Wade and Doherty provide writing advice for would-be clients on their website.
Caroline Sheldon helpfully lists her twelve pet submission hates.
And Andrew Lownie shares fifteen no-nonsense tips to follow when seeking representation.
Publications and networking for writers
For help with Andrew Lownie’s tip number 5, you can visit Writers and Artists Online, the site associated with the Writers’ and Artists’ Yearbook. Here you can look up agents you are interested in and find out exactly how each likes to receive submissions. Obviously checking on individual websites is the surest way of getting up-to-date instructions, but one or two don’t have an on-line presence, so the WAYB site is still a useful resource. A copy of the directory itself is also invaluable for initial browsing.
The Bookseller is good for general industry news including agent moves.

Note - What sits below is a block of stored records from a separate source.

Calculated properties

the aqueous cleavage of the Si-O bond of Si(CH3)3-OSiH3 (a cluster model of a low-k organosilicate) by water (helped by H2PO4⁻) (3 further explicit waters, etchant at 1 mol/L, direct path with no adduct) was studied in LC-ωPBE-D3(BJ)/SMD//B3LYP-D4 (remark: this method missed its lab check), where its Gibbs free energy of the reactant complex relative to the separated reactants at 25 °C equals 14.7 kJ/mol, its free-energy barrier from the separated reactants for forming one Si–O bond and cleaving another Si–O bond with 4 hydrogen transfers at 25 °C equals 126.7 kJ/mol and its Gibbs free energy of the product complex relative to the separated reactants at 25 °C equals 28.7 kJ/mol.
the aqueous oxidation of the Si-H bond of Si(OSiH3)2(SiH3)-H (a cluster model of silicon's native oxide) by H2O2 (3 further explicit waters, etchant at 1 mol/L, multistep oxidation) was studied in r2SCAN-D4/SMD//B3LYP-D4 (remark: this method missed its lab check), where its Gibbs free energy of the reactant complex relative to the separated reactants at 25 °C equals 33.7 kJ/mol, its relative Gibbs energy of the intermediate adduct (25 °C, separated reactants taken as zero) equals 60.6 kJ/mol, its Gibbs free energy of TS2 (H–O formation, Si–H and O–O cleavage, H transfer) relative to the separated reactants at 25 °C equals 57.3 kJ/mol and its Gibbs free energy of the product complex relative to the separated reactants at 25 °C equals -435.3 kJ/mol.
Within PBE0-D3(BJ)/SMD//B3LYP-D4, aqueous-phase hydrolytic Si–Br bond scission facilitated by NH3 in the Si(SiH3)3–Br cluster representing a halogen-etched Si surface (3 further explicit waters, etchant at 1 mol/L, direct path with no adduct) (remark: this method missed its lab check) is found to have a Gibbs free energy of the reactant complex relative to the separated reactants at 25 °C of 31.9 kJ/mol and a Gibbs free energy of the product complex relative to the separated reactants at 25 °C of -46.8 kJ/mol.
the aqueous oxidation of the Si-Si bond of Si(SiH3)2(OH)-SiH3 (a cluster model of silicon) by H2O2 with HF (3 further explicit waters, etchant at 1 mol/L, its parts already together, one-step oxidation) was studied in ωB97M-V/C-PCM//B3LYP-D4 (remark: this method missed its lab check), where its Gibbs free energy of the reactant complex relative to the separated reactants at 25 °C equals 21.5 kJ/mol, its Gibbs energy of the transition state relative to the separated reactants (2 Si-O bonds form, Si-Si breaks, O-O breaks and 3 H transfers, 25 °C) equals 109.5 kJ/mol and its Gibbs free energy of the product complex relative to the separated reactants at 25 °C equals -507.4 kJ/mol.
the aqueous oxidation of the Si-H bond of Si(SiH3)3-H (a cluster model of silicon) by H2O2 with HF (3 further explicit waters, etchant at 1 mol/L, its parts already together, one-step oxidation) was studied in PBE0-D3(BJ)/SMD//B3LYP-D4 (remark: this method missed its lab check), where its Gibbs free energy of the reactant complex relative to the separated reactants at 25 °C equals 23.8 kJ/mol, its free energy barrier from the separated reactants at 25 °C for forming Si–O and H–O bonds and breaking Si–H and O–O bonds with transfer of 4 H equals 129.9 kJ/mol and its Gibbs free energy of the product complex relative to the separated reactants at 25 °C equals -381.6 kJ/mol.
Within PBE0-D3(BJ)/SMD//B3LYP-D4, Ge–Ge bond cleavage in the SiGe cluster model Ge(SiH3)2(OH)-GeH3 by F⁻ in aqueous solution (3 further explicit waters, etchant at 1 mol/L, direct path with no adduct) (remark: this method missed its lab check) is found to have a Gibbs free energy of the reactant complex relative to the separated reactants at 25 °C of 24.1 kJ/mol, a relative Gibbs energy ΔG of the intermediate (bond cleaved, incoming group bound to the central atom, 25 °C, separated reactants as zero) of 115.4 kJ/mol, a ΔG‡(TS2, H transfer) measured from the separated reactants at 25 °C of 130.8 kJ/mol and a Gibbs free energy of the product complex relative to the separated reactants at 25 °C of 57.9 kJ/mol.
the aqueous cleavage of the Hf-O bond of HfF3-OSi(OH)3 (a cluster model of a silicate of Hf) by F⁻ (3 further explicit waters, etchant at 1 mol/L, a path on which the metal first binds the new group) was studied in LC-ωPBE-D3(BJ)/SMD//B3LYP-D4 (remark: this method missed its lab check; includes the metal's uptake of water; the metal may hold too few waters; forms with a further bridge, which can be much lower, were left out), where its Gibbs free energy of the reactant complex relative to the separated reactants at 25 °C equals -89.1 kJ/mol, its free energy of the Hf–F bond-forming transition state TS1 relative to the isolated reactants at 25 °C equals -50.3 kJ/mol, its Gibbs free energy of the first intermediate (bond intact, new non-water ligand on the metal) relative to the separated reactants at 25 °C equals -111.5 kJ/mol, its free energy at 25 °C of the second activated complex (2 hydrogen transfers) relative to the sum of the individual reactant free energies equals -79.3 kJ/mol, its ΔG of the second intermediate vs. separated reactants (bond intact, new ligand other than H2O on the metal, 25 °C) equals -84.7 kJ/mol and its Gibbs free energy of the product complex relative to the separated reactants at 25 °C equals -91.5 kJ/mol.
Within ωB97M-V/SMD//B3LYP-D4, Si–N hydrolysis (cluster: Si(OH)3-NHSi(CH3)3, model for: SiCN, reagent and solvent: water) (3 further explicit waters, in pure water, associative path) (remark: this method missed its lab check) is found to have a Gibbs free energy of the reactant complex relative to the separated reactants at 25 °C of 11.8 kJ/mol, a first transition-state Gibbs energy referenced to infinitely separated reactants (silicon–oxygen bond formation and 2 hydrogen transfers, 25 °C) of 82.2 kJ/mol, a relative Gibbs energy of the intermediate adduct (25 °C, separated reactants taken as zero) of 17.7 kJ/mol, a Gibbs free energy of TS2 (Si–N bond cleavage) relative to the separated reactants at 25 °C of 22.5 kJ/mol and a Gibbs free energy of the product complex relative to the separated reactants at 25 °C of -20.6 kJ/mol.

And for networking, I would really recommend Twitter. Generally, agents hate being pitched to there, but reading their tweets can give a hint as to what they’re after and any pet hates they have. And of course, it’s a sociable place where you can join in conversations casually and build relationships (so long as you’re not too pushy!)
The benefits of surfing
Googling an agent’s name sometimes produces links to interviews, either with the agent or one of their authors, giving further useful background information.

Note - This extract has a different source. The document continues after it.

Simulation summary

Calculations on an atomically thin sheet of γ-In2S3 (2 layers) with PBE+D3(BJ) yield a mean distance to the nearest neighbour of 2.581 Å, a height between the outermost atoms of 15.00 Å and a mean spacing of the layers of 8.962 Å. With DFT-PBEsol, we obtain for the (100) surface of Co2Pt3Ni in C2/m (6.5 Å film) a mean distance to the nearest neighbour of 2.561 Å, a distance between the film's outermost nuclei of 4.370 Å and a shortest distance between two atoms of 2.543 Å. With DFT-PBEsol, we obtain for a (0001)-oriented surface of Mn-Sn compound Mn3Sn in P6_3/mmc, No. 194 (6.4 Å film) a mean distance to the nearest neighbour of 2.530 Å, a distance between the film's outermost nuclei of 4.738 Å and a shortest distance between two atoms of 2.481 Å. With DFT-PBE, we obtain for the (001) surface of orthorhombic NaTaO3 in Pnma (8.3 Å film) a mean distance to the nearest neighbour of 2.015 Å, a distance between the film's outermost nuclei of 7.566 Å and a shortest distance between two atoms of 1.816 Å. With DFT-PBE, we obtain for a (100)-oriented surface of hafnium zirconium nitride HfZr2N3 in P2_1/m, No. 11 (5.6 Å film) a mean distance to the nearest neighbour of 2.086 Å, a distance between the film's outermost nuclei of 4.270 Å and a shortest distance between two atoms of 2.042 Å. Calculations on a (110)-oriented surface of hafnium tin sulfide HfSnS4 in Imma, No. 74 (7.7 Å film) with DFT-r2SCAN yield a mean distance to the nearest neighbour of 2.437 Å, a distance between the film's outermost nuclei of 5.880 Å and a shortest distance between two atoms of 2.395 Å. Calculations on the β-TaNO (001) surface (7.7 Å film) with DFT-PBE yield a mean distance to the nearest neighbour of 1.944 Å, a distance between the film's outermost nuclei of 7.326 Å and a shortest distance between two atoms of 1.905 Å. With DFT-PBEsol, we obtain for the (001) surface of monoclinic ZrO2 in P21/c (7.8 Å film) a mean distance to the nearest neighbour of 1.987 Å, a distance between the film's outermost nuclei of 7.174 Å and a shortest distance between two atoms of 1.959 Å. Calculations on a (10-10)-oriented surface of zirconium molybdenum nitride ZrMo2N3 in P6_322, No. 182 (13.0 Å film) with DFT (LDA) yield a mean distance to the nearest neighbour of 2.125 Å, a distance between the film's outermost nuclei of 11.67 Å and a shortest distance between two atoms of 2.032 Å. Calculations on a (110)-oriented surface of niobium carbide NbC in F-43m, No. 216 (10.2 Å film) with DFT-PBEsol yield a mean distance to the nearest neighbour of 2.037 Å, a distance between the film's outermost nuclei of 8.532 Å and a shortest distance between two atoms of 2.005 Å. With DFT-r2SCAN, we obtain for a (11-20)-oriented surface of gallium aluminum arsenide Ga3AlAs4 in P3m1, No. 156 (8.0 Å film) a mean distance to the nearest neighbour of 2.422 Å, a distance between the film's outermost nuclei of 6.435 Å and a shortest distance between two atoms of 2.398 Å. Calculations on a (001)-oriented surface of Co-Pd compound CoPd in C2/m, No. 12 (4.4 Å film) with DFT-PBEsol yield a mean distance to the nearest neighbour of 2.470 Å, a distance between the film's outermost nuclei of 2.850 Å and a shortest distance between two atoms of 2.414 Å. Calculations on the (101) surface of SrCa in P4/mmm (13.4 Å film) with DFT-PBE yield a mean distance to the nearest neighbour of 3.975 Å, a distance between the film's outermost nuclei of 9.954 Å and a shortest distance between two atoms of 3.925 Å. Calculations on a (110)-cut slab of barium chloride BaCl2 (about 10 Å thick, with Sr for the outermost Ba) with DFT-PBE yield a mean distance to the nearest neighbour of 2.986 Å, a height between the outermost atoms of 7.728 Å and a distance from a replaced site to the nearest atom of the rest of the film of 2.878 Å. Calculations on a (001) film of Ta2VC3 (about 14 Å thick ({110} on the underlying cubic axes), with Hf for the outermost Ta) with DFT-PBE yield a mean distance to the nearest neighbour of 2.144 Å, a height between the outermost atoms of 12.40 Å and a distance from a replaced site to the nearest atom of the rest of the film of 2.167 Å. Calculations on the (100) surface of ZrTiO4 in Pmma (9.7 Å film) with DFT-r2SCAN yield a mean distance to the nearest neighbour of 1.941 Å, a distance between the film's outermost nuclei of 8.679 Å and a shortest distance between two atoms of 1.786 Å. With DFT-PBE, we obtain for a (11-20)-oriented surface of beryllium yttrium niobium silicide Be2YNbSi2 in P-3m1, No. 164 (7.5 Å film) a mean distance to the nearest neighbour of 2.368 Å, a distance between the film's outermost nuclei of 5.917 Å and a shortest distance between two atoms of 2.173 Å. With DFT-PBE, we obtain for a (010)-oriented surface of scandium gallium aluminum nitride ScGaAlN3 in Imm2, No. 44 (8.8 Å film) a mean distance to the nearest neighbour of 2.087 Å, a distance between the film's outermost nuclei of 6.578 Å and a shortest distance between two atoms of 2.046 Å. Calculations on the hexagonal MoP (11-20) surface (4.9 Å film) with DFT-PBE yield a mean distance to the nearest neighbour of 2.414 Å, a distance between the film's outermost nuclei of 3.725 Å and a shortest distance between two atoms of 2.356 Å. Calculations on a (110)-oriented surface of Nb-Mo compound NbMo in I4_1/amd, No. 141 (4.5 Å film) with DFT (LDA) yield a mean distance to the nearest neighbour of 2.529 Å, a distance between the film's outermost nuclei of 2.184 Å and a shortest distance between two atoms of 2.488 Å. With DFT-PBEsol, we obtain for the TlBiSeTe (11-20) surface in R3m, No. 160 (8.7 Å film) a mean distance to the nearest neighbour of 2.861 Å, a distance between the film's outermost nuclei of 6.653 Å and a shortest distance between two atoms of 2.710 Å. Calculations on the (100) surface of In3PAsSb in Imm2 (4.4 Å film) with DFT-r2SCAN yield a mean distance to the nearest neighbour of 2.578 Å, a distance between the film's outermost nuclei of 4.315 Å and a shortest distance between two atoms of 2.481 Å. With DFT-PBEsol, we obtain for the Au (111) surface (9.5 Å film) a mean distance to the nearest neighbour of 2.895 Å, a distance between the film's outermost nuclei of 7.095 Å and a shortest distance between two atoms of 2.887 Å. Calculations on the (100) surface of NbSiAs in P4/nmm (5.2 Å film) with DFT-PBEsol yield a mean distance to the nearest neighbour of 2.568 Å, a distance between the film's outermost nuclei of 3.469 Å and a shortest distance between two atoms of 2.457 Å. Calculations on a (10-10)-cut slab of platinum telluride PtTe2 (about 10 Å thick, with S for the outermost Te) with DFT-PBE yield a mean distance to the nearest neighbour of 2.560 Å, a height between the outermost atoms of 8.521 Å and a distance from a replaced site to the nearest atom of the rest of the film of 2.406 Å. With DFT-PBEsol, we obtain for the (010) surface of Pd4Co2Si3 in Amm2 (5.2 Å film) a mean distance to the nearest neighbour of 2.321 Å, a distance between the film's outermost nuclei of 4.018 Å and a shortest distance between two atoms of 2.238 Å. With DFT-r2SCAN, we obtain for a (001)-oriented surface of sodium magnesium fluoride NaMgF3 in Pnma, No. 62 (5.3 Å film) a mean distance to the nearest neighbour of 1.985 Å, a distance between the film's outermost nuclei of 4.532 Å and a shortest distance between two atoms of 1.892 Å. Calculations on the (001) surface of rock-salt ScN in Fm-3m (13.5 Å film) with DFT-PBE yield a mean distance to the nearest neighbour of 2.216 Å, a distance between the film's outermost nuclei of 11.19 Å and a shortest distance between two atoms of 2.184 Å. With DFT (LDA), we obtain for a (110)-oriented surface of indium phosphide InP (12.4 Å film) a mean distance to the nearest neighbour of 2.503 Å, a distance between the film's outermost nuclei of 10.77 Å and a shortest distance between two atoms of 2.488 Å. With DFT-PBE, we obtain for a (11-20)-oriented surface of tungsten titanium nitride WTiN2 in P-3m1, No. 164 (8.6 Å film) a mean distance to the nearest neighbour of 2.074 Å, a distance between the film's outermost nuclei of 7.024 Å and a shortest distance between two atoms of 2.030 Å. With DFT-PBEsol, we obtain for the (001) surface of Co3Ni2 in C2/m (7.7 Å film) a mean distance to the nearest neighbour of 2.380 Å, a distance between the film's outermost nuclei of 6.783 Å and a shortest distance between two atoms of 2.348 Å. Calculations on a (100)-oriented surface of tungsten molybdenum silicide W2MoSi6 in C2/m, No. 12 (7.8 Å film) with DFT-PBEsol yield a mean distance to the nearest neighbour of 2.535 Å, a distance between the film's outermost nuclei of 6.340 Å and a shortest distance between two atoms of 2.521 Å.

Getting published without an agent – update 2021
Generally speaking, if you’re hoping to see your work in bookshops/supermarkets, you need an agent – they act as gatekeepers for the editors who publish those books. Beyond that, I’ve heard many authors say a good agent is worth their weight in gold, so you might want one in any case.
However, these days there are a number of publishers whose primary focus is ebooks, and they will often accept unagented submissions. My own publisher, Bookouture, is a case in point and a brilliant organisation to work with. All my books are available as paperbacks, via print-on-demand, but the focus is on selling digital books.
If you do decide to work direct with a publisher, it’s a good idea to join an organisation such as The Society of Authors. They have a team of legal advisers who will review your contract and alert you to any aspects they think you should query, as well as explaining unfamiliar terms. (You can join the SoA as soon as you have a contract. They will vet it for you before you sign. They are UK-based, so if you’re in another territory, you might want to check for a local equivalent.)